Starts operations by 2023

March 29, 2019 00:00:00

Syful Islam

The Matarbari deep-sea port will have the highest water draft against similar facilities in Asia, officials said.

The first phase of the port is expected to be completed by 2023 when one jetty for handling containers and one for multipurpose use will be ready, they said.

The information came from a presentation made before Prime Minister Sheikh Hasina last week by the Japan International Cooperation Agency (JICA).

The Japanese donor is funding the Moheshkhali-Matarbari Integrated Development Initiative.

The JICA said Matarbari port will have 18.7-metre deep draft and will be able to accommodate container vessels of 8,200 TEUs (twenty-foot equivalent unit) and bulk carriers of nearly 70,000 deadweight tonnage (DWT).

In Asia, the Hambantota port has 17-metre water draft, the port of Colombo has 15.5-m depth, and the port of Singapore's maximum water draft is 16-metre, according to websites.

The maximum water draft of the port of Jeddah's main channel is 16-metre, the port of Jebel Ali in the United Arab Emirates has water depth of 15.2-metre, and port of Busan's water depth is only 12-metre.

Referring to the presentation, shipping secretary Abdus Samad told the FE the Matarbari deep-sea port is likely to have the capacity to handle vessels of 100,000 DWT.

"Once the Moheshkhali-Matarbari development work is over, one can compare it with Singapore," he said.

But Mr Samad said it will require marketing drive to promote the port.

"This kind of draft will help the port attract a good volume of cargos from other countries," he added.

In the first phase of stage one, according to JICA's presentation, the port will have annual handling capacity of 0.8 million TEUs of containers and 2.5 million tonnes of bulk cargos.

The port will be connected to the national highway and also have access to Chattogram and Cox's Bazar.

In the second phase of stage one, the port will have three jetties ready for container handling and four to six jetties for multipurpose use by 2028.

Meanwhile, its container handling capacity will grow to 2.8 million TEUs and cargo handling capacity will reach 2.5 million tonnes per year.

After the completion of the final stage by 2035, the port will have the capacity to handle 4.8 million TEUs of containers and 16 to 38 million tonnes of bulk cargos.

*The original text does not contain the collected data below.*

Calculated properties

CdMgS₂ (Pna2₁) / r2SCAN+rVV10 / density 3.51 g/cm³ / energy above competing phases 25 meV/atom / cohesive energy 3.54 eV/atom
VNi₁₅Si₈O₃₂ (Cm) / r2SCAN+U / bulk modulus 218 GPa
Nb₄SrC₄ (I4/m) / r2SCAN meta-GGA / density 6.49 g/cm³ / cohesive energy 6.87 eV/atom / states at Fermi level 0.49 per eV per atom
AlCuLi₂P₂ (P4̄m2) / HSE06 hybrid DFT / magnetic moment 0.00 μB/atom
LiKS (P4/nmm) / HSEsol / computed band gap 4.19 eV
NbFe10Co18Ni4Cu2Ga13 (Pm), (001) surface / r2SCAN meta-GGA / surface energy 1.37 J/m2
CdSeS (P2₁3) / r2SCAN meta-GGA / magnetic moment 0.00 μB/atom
MgCsI₃ (P6₃/mmc) / r2SCAN+rVV10 / binding energy of a hydrogen-like donor 167.26 meV / orbital radius of a hydrogen-like donor 6.1 Å / static permittivity that screens a point charge 8.2
Mg₉Zn₂O₁₁HF (P2₁/m) / r2SCAN+rVV10 / volume 9.3 Å³/atom
Na2YF5 (Cmcm) / a learned potential, on a structure that the potential relaxed and DFT didn't / volume by a learned potential, on a structure that it relaxed and DFT didn't 13.12 Å³ per atom / formation energy by a learned potential, on a structure that it relaxed and DFT didn't -3.661 eV per atom / energy above rivals by a learned potential, on a structure that it relaxed and DFT didn't 98 meV per atom
LiHg2AlO4 (Pc) / r2SCAN meta-GGA (remark: with most of the surface rearranged) / flatness of the equilibrium shape 1.04
Al₃CuNi₂ (Cmmm) / r2SCAN meta-GGA / density 6.00 g/cm³ / energy above competing phases 11 meV/atom / cohesive energy 4.54 eV/atom / states at Fermi level 0.27 per eV per atom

By 2024, the port will have rail connectivity through Dohazari-Cox's Bazaar line. An inland container depot will also be built by then.

The port's container terminal will have 460-metre berth on 18 hectares of area while the multi-purpose terminal will have 300 metre berth on 17 hectares of area.

By 2035, the container terminal's berth will reach 1,850-metre on 70 hectares area.

Japan has agreed to invest US$20 billion for Moheshkhali-Matarbari initiative, of which half will come from its low-cost ODA (official development assistance). The rest will come as private sector investment.

President of the Exporters Association of Bangladesh (EAB) Abdus Salam Murshedy told the FE earlier with its economy growing rapidly, Bangladesh needs a deep-sea port immediately to handle rising trade.

He said the majority of Bangladesh's export items are destined to the western nations like Europe and America.

"Due to our location, we remain much behind our competitors. Besides, the dependence on feeder vessels to ferry goods further puts us at the back," Mr Murshedy said.

Mr Murshedy said lead time is a big factor to stay competitive in the global market.

"To compete with our competitors we need direct vessels service and a deep-sea port can help us in this case," he noted.